Who are these like stars appearing
The German original of this hymn, Wer sind die vor Gottes Throne, is by Heinrich Theobald Schenk (1656-1727), who lived most of his life in Giessen, Germany. He attended the local Grammar School and the University of Giessen later becoming the Praeceptor Classicus in the Grammar School. In 1689 he was appointed town preacher in the Stadtkirke--the town church--of Giessen. Schenk’s hymn, of 1719, is based on Revelation 4:4 and 7:13-17 (but headed by a line from Revelation 21:7). It is in 20 6-line stanzas comprising an alternate-rhyme quatrain and a rhyming couplet. Schenk wrote no other hymns. The translation we sing is that of Frances Elizabeth Cox (1812-1897), who translated 14 of Schenk’s stanzas. Modern hymnals usually reduce the number of stanzas to five. Cox was the daughter of George Valentine Cox, headmaster of New College School in Oxford and himself a translator of German (prose) and a writer. She chose hymns from Versuch eines allgemeinen evangelischen Gesang- und Gebetbuchs (Hamburg 1833), collected by Baron Charles Christian von Bunsen, the Ambassador of Prussia to the Court of St James. Cox published 50 of her translations in Sacred Hymns from the German in 1841, dedicating the book to Bunsen and to Edward Denison, Bishop of Salisbury. In 1864 she published a second collection, increasing the number of translations to 56. In both books the German and English texts are on facing pages. Cox’s faithful translations preserve not only the metres of the German, but also the rhyme schemes. The first two lines of this hymn are Cox’s revision of 1864. Another of her translations is “Jesus lives! Thy terrors now/Can no more, O Death, appall us.”

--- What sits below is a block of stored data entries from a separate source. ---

DFT (r2SCAN) run on Sr2Ti4O9F2 in C2/m finished: mean Sr on-site force constant = 93 N/m, mean Ti on-site force constant = 381 N/m, mean O on-site force constant = 214 N/m, mean F on-site force constant = 82 N/m
DFT (r2SCAN) run on Ni3Pt in I4/mmm finished: mean Ni on-site force constant = 141 N/m, mean Pt on-site force constant = 214 N/m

First-principles data

compound  symmetry  theory  remark  result
CuPt-ordered Ga$_{0.5}$Al$_{0.5}$As  R3m, No. 160  hybrid DFT (HSE06)  -  calculated band gap 1.7 eV
FeCo2B  Pnma  DFT (r2SCAN)  -  log moment slope with log volume 0.71; hydrostatic bulk modulus 233 GPa
PtTm$_3$  Pnma, No. 62  DFT (r2SCAN)  4f moments left out  log moment slope with log volume 1.61; hydrostatic bulk modulus 62.4 GPa
AlAgTeSe  Cc, No. 9  r2SCAN+rVV10  -  calculated least direct gap 1.67 eV; calculated band gap with spin-orbit coupling 1.59 eV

Computed values

The etch step (*Si)2SiCl2 + Cl2(g) → (*Si)SiCl3 + *SiCl (Cl2 breaking the Si-Si back bond; once the site has reacted with 1 Cl2) on silicon (100)-(2×1) with a single chlorine on each dimer atom (1.18 nm² surface cell) was studied in transition-state theory on rev-vdW-DF2//r²SCAN+rVV10 (remark: r2SCAN+rVV10 missed its lab check on barriers; a lower path may exist; includes the strain of a crowded layer), where its lg(r/s⁻¹) per free surface site at 25 °C, starting from the gas at a pressure of 1 Torr equals -4.9, its lg(r/s⁻¹) per free surface site at 250 °C, starting from the gas at a pressure of 1 Torr equals -1.8, its lg(r/s⁻¹) per free surface site at 600 °C, starting from the gas at a pressure of 1 Torr equals -0.1, its log10 of the surface reaction rate constant in s⁻¹ at 25 °C, from the adsorbed state equals 2.0 and its log10 of the surface reaction rate constant in s⁻¹ at 250 °C, from the adsorbed state equals 6.1.

The etch step (*CH2)2(*O)SiF + H2O(g) → (*CH2)(*O)SiF(OH) + *CH3 (H2O breaking the Si-C back bond; CH2 in place of two of the site's O neighbours) on hydroxylated α-cristobalite SiO2(101) surface with a single-silanol density of 4.9 OH/nm² (1.63 nm² surface cell) was studied in transition-state theory on rev-vdW-DF2//r²SCAN+rVV10 (remark: r2SCAN+rVV10 missed its lab check on barriers), where its lg(r/s⁻¹) per free surface site at 25 °C, starting from the gas at a pressure of 1 Torr equals -25.5, its lg(r/s⁻¹) per free surface site at 250 °C, starting from the gas at a pressure of 1 Torr equals -13.9, its lg(r/s⁻¹) per free surface site at 600 °C, starting from the gas at a pressure of 1 Torr equals -7.5, its log10 of the surface reaction rate constant in s⁻¹ at 25 °C, from the adsorbed state equals -23.2, its log10 of the surface reaction rate constant in s⁻¹ at 250 °C, from the adsorbed state equals -8.1 and its log10 of the surface reaction rate constant in s⁻¹ at 600 °C, from the adsorbed state equals 0.0.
According to GGA-PBEsol, Au2Ir3La4Rh [Cm] has an E_f of -0.63 eV per atom. According to SCAN, CoIr3P4Sb4 [P1] (remark: doubtful: it includes the strain energy of another functional's geometry) has an E_f of -0.56 eV per atom. At the DFT-LDA level, La2OSe2 [Cmc21] (remark: doubtful: it includes the strain energy of another functional's geometry) shows an E_f of -2.58 eV per atom. At the GGA-PBEsol level, Ga5InRb4 [Imm2] shows an E_f of -0.13 eV per atom. According to GGA-PBEsol, CdSiP2 [I-42d] has an E_f of -0.21 eV per atom. Measurements on it find a formation enthalpy of -108.8 kJ/mol, or -0.2819 eV/atom. According to GGA-PBEsol, TaNb3O8 [Immm] has an E_f of -2.61 eV per atom. According to SevenNet-l3i5 (machine-learned potential), a sheet of GeO [Imm2] (1 layer) (remark: doubtful: it includes the strain energy of another functional's geometry) has an E_f of -1.09 eV per atom. According to SCAN+rVV10, BaAgBiSe3 [P21/m] (remark: doubtful: it includes the strain energy of another functional's geometry) has an E_f of -0.95 eV per atom. At the TM level, AsGaInN [R3m] (remark: doubtful: it includes the strain energy of another functional's geometry) shows an E_f of 0.05 eV per atom. At the MACE-MPA-0 (machine-learned potential) level, As2Bi3Ca3PSSe2 [P1] shows an E_f of -0.86 eV per atom. At the BEEF-vdW level, S2Zr5 [C2/c] (remark: doubtful: it includes the strain energy of another functional's geometry) shows an E_f of -0.90 eV per atom. According to GGA-PBEsol, BiLa6Se5 [C2/m] has an E_f of -1.85 eV per atom. According to HSE06 hybrid DFT, a 2D slab of Br6CdMn2 [C2/m] (1 layer) (remark: doubtful: it includes the strain energy of another functional's geometry) has an E_f of -1.27 eV per atom. At the r2SCAN meta-GGA level, AgCr2CuSe8Sn2 [Imm2] shows an E_f of -0.55 eV per atom. At the GGA-PBEsol level, HfZr2Ga2 [P4/mbm] shows an E_f of -0.57 eV per atom. According to BLYP, K3CrH6 [Fm-3m] (remark: doubtful: it includes the strain energy of another functional's geometry) has an E_f of -0.33 eV per atom. At the r2SCAN+D3(BJ) level, S3Se7Sn3Zr2 [Cm] shows an E_f of -0.90 eV per atom. At the r2SCAN meta-GGA level, Ag3Al2O6Sc [C2/m] shows an E_f of -2.30 eV per atom. At the r2SCAN meta-GGA level, barium disilicide (BaSi2) [P6/mmm] shows an E_f of -0.39 eV per atom. Experiment gives BaSi2 (Pnma) a formation enthalpy of -36.6 kcal/mol, or -0.529 eV/atom (298 K). According to r2SCAN meta-GGA, Ge6VZr2 [C222] has an E_f of -0.36 eV per atom. At the HSE06 hybrid DFT level, HgSbAs [R3m] (remark: doubtful: it includes the strain energy of another functional's geometry) shows an E_f of 0.08 eV per atom. At the MS-B86bl level, AsIn2Sb [I-42d] (remark: doubtful: it includes the strain energy of another functional's geometry) shows an E_f of -0.16 eV per atom. According to N12, NbO5V [P21/m] (remark: doubtful: it includes the strain energy of another functional's geometry) has an E_f of -2.39 eV per atom. According to TM, Ge4Mo2VZr3 [Amm2] has an E_f of -0.65 eV per atom.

DFT results

## Hf2Ir2Zn [No. 127]
DFT (r2SCAN) results
ΔHf: -0.75 eV/atom

## MgZn2O3 [No. 164]
DFT-PBEsol results
calculated direct band gap: 1.509 eV
experiment: MgZn2O3 (alloy, P63mc): band gap = 3.99 eV (film, optical transmission)

## Mn2Pd4SiGe [Amm2], spins ferromagnetic
DFT-PBEsol results
ΔHf: -0.39 eV/atom

## NaHgSe [No. 12]
DFT-PBEsol results
mean atomic volume: 27.5 A^3/atom

## BaLi2SiS3Se [P1]
MACE-MPA-0 (machine-learned potential) results
remark: without LO-TO splitting
maximum zone-center phonon frequency (no LO-TO splitting): 475 cm-1

## Pd3C [No. 182]
DFT-PBEsol results
remark: doubtful: two programs disagree under PBEsol
index of refraction at 589 nm: 2.574
index of refraction at 193 nm: 1.540

## NaCl-type SnSe
AM05 results
calculated energy band gap: 0.00 eV
experiment: SnSe (orthorhombic distorted rocksalt): band gap = 0.9 eV

## ZnNi5 [No. 65]
DFT (r2SCAN) results
ΔHf: -0.07 eV/atom

## V9O17 [No. 2], (001)-plane biaxial strain: +0.75%
DFT (LDA) results
remark: doubtful: the cells may differ in a second way, such as a distortion that only some of them made, so their differences needn't come from the stated change
DOS within ~0.4 eV of EF: 0.591 states/eV per atom
maximum atom-resolved spin moment: 1.309 μB

## Sn4ZnSe5 [No. 79]
hybrid DFT (HSE06) results
calculated direct band gap: 1.096 eV

## Tl2CrF6 [P-3m1]
DFT-PBEsol results
mean atomic volume: 15.5 A^3/atom

## C16H11ClO [No. 1], +1.5% [010] uniaxial strain
DFT (LDA) results
calculated energy band gap: 2.15 eV

## HfTi4S10 [No. 164]
HSE12 results
calculated direct band gap: 1.504 eV

## SrCr4Se8 [No. 166], ferromagnetic (10-10) planes stacked antiferromagnetically
DFT (r2SCAN) results
total magnetic moment per atom: 0.01 μ_B/atom

## Sr2LiAuIn4 [No. 38]
r2SCAN+rVV10 results
ΔHf: -0.52 eV/atom

## BeHg4Te5 [No. 82], (001)-plane biaxial strain: +1.6%
HSEsol results
calculated energy band gap: 0.45 eV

tetragonal Cd2Cu4Ca in I4/mmm, (101) surface plane; r²SCAN; workfunction 3.31 eV
Mn6AlSi in P4/mmm, (112) surface; r²SCAN; workfunction 4.59 eV
trigonal Ga9AuPt8Ta8Hf in P31m, (10-10) surface plane; r²SCAN; workfunction 4.43 eV
Sr2Ni2Cu in P-3m1, (0001) surface, no spin; r²SCAN; workfunction 2.96 eV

TaTi2Mo9 [#71] by r²SCAN → density of states within about 0.4 eV of the Fermi energy 0.677 states/eV per atom, frequency of the highest optical mode at Γ in the computed cell 295.9 cm^-1, mixing energy relative to TaMo3 and TiMo3 in the Fm-3m structure -3.366 meV atom⁻¹
PdAl2 [#225] by r²SCAN → density of states within about 0.4 eV of the Fermi energy 0.390 states/eV per atom
HfVTa4Nb4 [#2] by PBEsol → density of states within about 0.4 eV of the Fermi energy 1.400 states/eV per atom, G_H 48.58 GPa, Young's modulus (Voigt–Reuss–Hill average) 133.8 GPa, frequency of the highest optical mode at Γ in the computed cell 188.4 cm^-1, mixing energy relative to VTa2Nb2 and HfTa2Nb2 in the C2/m structure 1.273 meV atom⁻¹, Poisson's ratio (Hill) 0.378
Cu3ZnO4 [P-43m] by WC → density of states within about 0.4 eV of the Fermi energy 0.933 states/eV per atom
9R-BaRuO3 [R-3m], +1.8% shear strain between [1-100] and [11-20] by HSE06 → density of states within about 0.4 eV of the Fermi energy 0.355 states/eV per atom, total energy per atom referenced to zero strain 0.717 meV atom⁻¹, shear stress 0.920 GPa
Zr3P4 [#220] by r²SCAN → density of states within about 0.4 eV of the Fermi energy 0.191 states/eV per atom
NiPdCu8In2 [#71] by r²SCAN → density of states within about 0.4 eV of the Fermi energy 0.379 states/eV per atom, frequency of the highest optical mode at Γ in the computed cell 241.8 cm^-1
CaCdGe [#129] by HISS+SOC → density of states within about 0.4 eV of the Fermi energy 0.113 states/eV per atom
Zr2AlC [C2/m] by LAK → density of states within about 0.4 eV of the Fermi energy 0.327 states/eV per atom
Ti2Cu [#69] by PBEsol → density of states within about 0.4 eV of the Fermi energy 0.767 states/eV per atom, frequency of the highest optical mode at Γ in the computed cell 293.5 cm^-1
Ag3Tl3TeSe5 [#8] by LDA → density of states within about 0.4 eV of the Fermi energy 0.561 states/eV per atom
Zr8CuAgGa2 [#89] by r²SCAN → density of states within about 0.4 eV of the Fermi energy 1.043 states/eV per atom, frequency of the highest optical mode at Γ in the computed cell 260.6 cm^-1, mixing energy relative to Zr4CuGa and Zr4AgGa in the I422 structure -0.686 meV atom⁻¹
Hf3Ta2NbC6 [#164] by rSCAN → density of states within about 0.4 eV of the Fermi energy 0.262 states/eV per atom
Cu2ZrTe3 [#12], at 6 GPa by PBEsol → density of states within about 0.4 eV of the Fermi energy 0.189 states/eV per atom
IrInO4 [#109] by r²SCAN → density of states within about 0.4 eV of the Fermi energy 0.520 states/eV per atom
HfZrTiSe6 [#8] by rVV10 → density of states within about 0.4 eV of the Fermi energy 0.255 states/eV per atom, frequency of the highest optical mode at Γ in the computed cell 248.7 cm^-1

Simulation summary

When EuAlGe (space group P-6m2) is calculated with DFT-PBEsol (remark: without LO-TO splitting), the top zone-centre optical mode is 368 cm-1.
When InAl2P3 (space group P3m1) (-1.2% isotropic strain within the (0001) plane) is calculated with DFT-PBEsol (remark: without LO-TO splitting), the top zone-centre optical mode is 442 cm-1.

{"formula": "YAlO3", "sg": "I4/mcm", "xc": "r2SCAN meta-GGA", "net magnetic moment [μB per atom]": 0.00}
{"formula": "Sr2FeSbO6", "sg": "I4/m", "case": "transition: Néel", "xc": "r2SCAN+U fit to orders, mean field", "mean-field Néel temperature by the fit to orders [K]": 93}
{"formula": "Ni5Be3", "sg": "P4/mmm", "xc": "r2SCAN meta-GGA", "bulk modulus [GPa]": 207}
{"formula": "BaI2S6V3", "sg": "#150", "xc": "r2SCAN+rVV10", "bulk modulus [GPa]": 24}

Computed values

Formula, Symmetry, System, Theory, Remark, Result, measured
CaSi2, -, "thin (11-20)-oriented layer, about 8 Å thick, with Mg for the outermost Ca", DFT (PBEsol), -, work function Φ 4.66 eV, -
InBi, -, "(100) film, about 12 Å thick, with As for the outermost Bi", WC, -, work function Φ 4.15 eV, -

The tune associated with this hymn is by an unknown German composer; it appeared in print first in Geistriches Gesangbuch, published in Darmstadt in 1698. The tune is known variously as “All Saints,” “All Saints Old,” and “Darmstadt.” It was paired with Schenk’s words in 1719 in Neuvennerhtes Gesangbuchlein. William Henry Monk harmonized it for the first edition of Hymns Ancient and Modern (1861), of which he was musical editor.